What inspires or motivates your team?
Francesco Tassinari: Chirality is such a fundamental aspect of our universe, you find it everywhere you look. We feel that there is something special hidden at the interface of chirality, charge and magnetism, and the desire to understand it is what drives us forward.
Bert Meijer: Our team is always interested in topics that are conceptual, new, not well understood, maybe very relevant, and interdisciplinary in nature. That brings us to the fascinating experience to work in interdisciplinary teams.
Letizia Peluso: Curiosity and the love for this job. Passion is essential to enjoy research.
What is the importance of collaboration in the chemical sciences?
Matt Fuchter: International collaboration is especially important. This team has hugely benefitted by being part of a large pan-European PhD training network called HEL4CHIROLED, coordinated by Professor Jeanne Crassous (Rennes, France).

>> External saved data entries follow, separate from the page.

Ni3Sn4 [R-3m] was studied in optB86b-vdW, where its density of states within about 0.2 eV of the Fermi energy equals 0.385 states/eV per atom. A (111) thin film of YbTl3 (about 8 Å thick, with Pb for the outermost Tl) was studied in DFT-PBEsol (remark: doubtful), where its density of states within about 0.2 eV of the Fermi energy equals 0.222 states/eV per atom. Within DFT (LDA), cubic SrCaPtAu (110) [#216] (5.1 Å film) (remark: doubtful) is found to have a density of states within about 0.2 eV of the Fermi energy of 0.429 states/eV per atom. Within hybrid DFT (HSE06), cubic Hf2Ru6C (111) [#225] (18.3 Å film) is found to have a density of states within about 0.2 eV of the Fermi energy of 0.656 states/eV per atom. Within r2SCAN+D3(BJ)-ATM, the (001) surface of Ti6C2O [P42/mnm] (18.3 Å film) is found to have a density of states within about 0.2 eV of the Fermi energy of 0.654 states/eV per atom. tetragonal Ir4Ni5 (110) [#139] (11.0 Å film) was studied in hybrid DFT (HSE06), where its density of states within about 0.2 eV of the Fermi energy equals 1.008 states/eV per atom. Within DFT-PBEsol, monoclinic ordered Ga0.7Al0.3 (100) [#12] (14.8 Å film) is found to have a density of states within about 0.2 eV of the Fermi energy of 0.401 states/eV per atom. Within hybrid DFT (HSE06), the (100) surface of RuIr2Co [I4/mmm] (7.5 Å film) is found to have a density of states within about 0.2 eV of the Fermi energy of 0.640 states/eV per atom, an electron spin polarization in an energy window around EF of -17.94 % and a maximum local spin moment of 2.343 μ_B. Within r2SCAN+SOC, NiAs-type IrSb (11-20) (12.0 Å film) is found to have a density of states within about 0.2 eV of the Fermi energy of 0.426 states/eV per atom. tetragonal ZrAg2 [#139] was studied in r2SCAN+SOC, where its density of states within about 0.2 eV of the Fermi energy equals 0.527 states/eV per atom and its average vF equals 2.460 10⁵ m/s. Within DFT-PBEsol, tetragonal Y5Cu4Al [#123] is found to have a density of states within about 0.2 eV of the Fermi energy of 0.595 states/eV per atom, a G_VRH of 37.70 GPa, a Young's modulus E in the Hill approximation of 96.96 GPa, an elastic modulus C11 of 116.8 GPa, an elastic modulus C12 of 54.38 GPa and an elastic modulus C13 of 56.30 GPa. Within hybrid DFT (HSE06), a (001) thin film of MoNiB2 (about 13 Å thick (on the ordered crystal's own axes), with Co for the outermost Ni) is found to have a density of states within about 0.2 eV of the Fermi energy of 0.240 states/eV per atom, an electron spin polarization in an energy window around EF of -0.47 % and a maximum local spin moment of 1.430 μ_B.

{"formula": "HfO2:Sr (Pca2₁, 3.12% cation-site substitution, 1.56% of O sites vacant for charge balance)", "case": "(111) growth plane, 0% biaxial strain, disorder represented by a single quasi-random Hf31SrO63 supercell", "xc": "r2SCAN+rVV10", "mean Bader net atomic charge on strontium [e]": 1.59, "mean Bader net atomic charge on hafnium [e]": 2.73, "mean Bader net atomic charge on oxygen [e]": -1.37}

## triclinic BiTaO₄ in P1̄
HSE06, of the electrons alone, at long wavelengths results
optical anisotropy Δn: 0.104
refractive index: 2.260

## triclinic Na₃BiSb₂Se₆ in P1̄
r2SCAN, of the electrons alone, at long wavelengths results
optical anisotropy Δn: 0.812
refractive index: 2.966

Compound	Symmetry	Case	Theory	Remark	Result	expt.
(010) monoclinic Cu2 In1 S1 Se2 surface	Cc	11.7 Å thick	GGA-PBEsol	-	surface formation energy 0.5 J/m²	-
rhombohedral Co8 Sc3 Zr1	R3m	V_Sc⁰ center (next to 12 Co, 3 Sc and 1 Zr), 36-atom host supercell, chemical potentials taken from the elemental phases	r²SCAN	-	defect formation energy -2.1 eV	-
SnGe5	P21	neutral Ge interstitial, 24-atom cell, Sn-rich	MACE-MPA-0 (machine-learned potential)	-	defect formation energy 0.6 eV	-
RbMgRhCl6	P312	(11-20) surface, 6.2 Å film	r²SCAN	-	electron affinity χ 5.9 eV	-
rhombohedral Ca2 Pt3 Rh1	R-3m	V_Pt⁰ center, 24-atom host supercell, chemical potentials taken from the elemental phases	r²SCAN+D3(BJ)-ATM	-	defect formation energy 2.7 eV	-
tetragonal Ag4 Cu1 In1	P4/mmm	Mg_Ag center (13-fold site), substituted fraction x = 1/16	HSE	doubtful	ΔE_sub -0.5 eV	-
rhombohedral Ba1 Ni1 O8 Se2	R-3	-	SOGGA11	-	largest on-site spin moment 1.631 μ_B	-
rhombohedral C3 Hf2 N1 Ti2	R-3m	V_N⁰ center, 32-atom host supercell, chemical potentials taken from the elemental phases	r²SCAN	-	defect formation energy 2.9 eV	-
hexagonal As1 Au1 Sr1	P-6m2	-	MACE-MPA-0 (machine-learned potential)	-	volume 26 Å³/atom	-
L21 ThAu2In	-	-	r²SCAN+SOC	doubtful: it includes the strain energy of another functional's geometry	ΔHf -0.7 eV/atom	-
(10-10) trigonal In2 Mg1 Rh3 surface	P-3m1	11.6 Å thick	r²SCAN+D3(BJ)-ATM	-	average DOS within approximately ±0.2 eV of the Fermi level 0.392 states/eV per atom	-
CuHgF5	C2/m	Ag substituting for Hg, 1 in 4	vdW-DF2	doubtful: it includes the strain energy of another functional's geometry	ΔE_sub 0.4 eV	-
3R-GaSe	-	Si_Se center (site 2 of 2), substituted fraction x = 1/14	r²SCAN+rVV10	-	computed maximum gap around the Fermi energy 0.532 eV; computed highest occupied to lowest unoccupied eigenvalue gap 0.268 eV	undoped GaSe (R3m): band gap 2.0 eV
Sn2Ge9Si	P3m1	Ga substituting for Ge (site 7 of 9), 1 in 36	r²SCAN	-	unit-cell edge length a 4.101 Å; lattice parameter c 20.15 Å; doped-site bond distance d_avg, averaged over the 4 nearest neighbours 2.452 Å; change in average atomic volume -0.530 %	-
α-FeSO4	Cmcm	Fe_S⁰ center, supercell size: 36 atoms	HISS	-	cell spin magnetic moment 32 μ_B; largest on-site spin moment 4.045 μ_B	-
trigonal Al1 As4 Ga5 N2	P3m1	-	LDA	-	computed highest occupied to lowest unoccupied eigenvalue gap 0.000 eV	-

Calculated properties

WMo$_{2}$Se$_{6}$ (Cm), under 0.5 GPa pressure by HSE06+D3 (remark: without LO-TO splitting) => highest-frequency Γ mode without LO–TO splitting 363 cm-1
ScInAu$_{2}$Se$_{3}$S (P1) by r2SCAN => theoretical min. direct gap 1.460 eV
Cu$_{3}$Mg$_{2}$S$_{4}$Te (R3m), uniaxially strained by +3% along [0001] by HSE06 => mean atomic volume 21.4 Å³/atom
PdFe$_{4}$Ta (F$\bar{4}$3m) by r2SCAN => ΔE$_{f}$ -0.08 eV/atom
W$_{5}$Nb$_{2}$ (R$\bar{3}$m) by AM05 => density of states N(E) averaged over approximately E$_{F}$ ± 0.2 eV 0.387 states/eV per atom
ordered Mg$_{0.25}$Cd$_{0.75}$S$_{0.5}$Te$_{0.5}$ (Fmm2) by HISS+SOC => theoretical min. direct gap 1.806 eV
CuLa$_{3}$N (P4/mmm) by r2SCAN => mean atomic volume 23.6 Å³/atom
zincblende AlP (F$\bar{4}$3m), +1% biaxial strain parallel to (110) by OFR2 => elastic strain energy 2.140 meV atom⁻¹, average in-plane stress (tensile positive) 1.803 GPa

TiV5CrMo intermetallic (Immm, #71) was studied in HSE, where its computed band gap equals 0.00 eV.

Within HSE, TiVMoCo intermetallic (F-43m, #216) is found to have a computed band gap of 0.00 eV.

The (100) face of BaMgAu2Ga intermetallic (I-4m2, #119) (6.6 Å thick layer) was studied in GGA-PBEsol, where its computed band gap equals 0.00 eV.

Within HSE, the (100) surface of ScAgSe2 (P212121) (4.0 Å film) is found to have a computed band gap of 2.73 eV.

When In5Ga3NAs7 [R3] is calculated with r2SCAN0 (remark: doubtful: it includes the strain energy of another functional's geometry), the enthalpy of mixing ΔH_mix from the R3 end members Ga8NAs7 and In8NAs7 is 51.56 meV per atom.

Computed values

crystal; symmetry; system; functional; remark; result
Cu₂NaPS₂Se₂; #42; -; GGA-PBEsol; -; electron band mass 0.20 m_e
Ag₂CdS₄Sn; #6; uniaxially strained by +3% along [100]; HSE12s; -; calculated smallest direct gap 0.551 eV
CdCuOS; P4/nmm; +1.5% biaxial strain in the (100) plane; r²SCAN; without LO-TO splitting; ω_max(Γ) 603 cm-1
BaFeLa₂; #160; -; HSE; -; frequency of the lowest Γ-point optical mode (negative values denote imaginary frequencies) -64.68 cm-1
C₂CaMgN₄; #10; -; r²SCAN; -; "highest Γ-point phonon frequency of the simulation cell 2138 cm-1; formation energy referenced to the R3̄m phases of MgCN₂ and CaCN₂ 29.92 meV/atom"
ordered Mg₀.₅Zn₀.₅TlF₃; #225; -; DFT-LDA; -; cell volume per atom 13.0 Å3/atom
C₂Cu₂N₂OS; #6; -; rVV10; -; electron band mass 0.92 m_e
PdTe; #160; -; r2SCAN+SOC; -; average DOS within approximately ±0.2 eV of the Fermi level 0.434 states/eV per atom
RbK2Cu3As2; R-3m; -; DFT-LDA; -; "hole effective mass (harmonic mean over directions) 0.597 m_e; polycrystalline shear modulus in the Voigt-Reuss-Hill approximation 16.47 GPa; Hill Young's modulus E_H 42.31 GPa; second-order elastic constant C11 53.43 GPa; second-order elastic constant C12 18.57 GPa; second-order elastic constant C13 23.37 GPa"
MgNiSc₂; #123; -; GGA-PBEsol; -; "cell length a 3.195 Å; lattice parameter c 7.457 Å; mass per unit volume 3.772 g/cc; average nearest-neighbor distance ⟨d_NN⟩ 2.822 Å"
Rh₅Ti; #65; -; r2SCAN-L; -; calculated band gap 0.00 eV
ordered BaScAgTe₂.₅Se₀.₅; #38; -; GGA-PBEsol; -; "polycrystalline longitudinal sound velocity 3.498 km s⁻¹; transverse sound velocity v_t of the polycrystalline aggregate 1.964 km s⁻¹; Debye temperature from elastic wave velocities 213.4 K"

Such a network not only supports our ongoing research, but also seeds many new ideas and directions that will undoubtedly lead to exciting opportunities in chirality science.
What does good research culture look like/mean to you?
Jessica Wade: A good research culture is one in which everyone’s voices are heard. I strongly believe that diverse teams do better science: they generate exciting opportunities faster, they are more innovative, more impactful, and better places to work. Not only that, but diverse teams can improve public trust in science and scientists, as they look more like the communities they serve.
Why is chemistry important?
Francesco Tassinari: They say that chemistry is "the central science", and this is true in a very deep sense. We humans are chemical machines, and chemistry is both our hardware and operating system. It is just natural that we rely on chemistry as the medium to understand the world that surrounds us.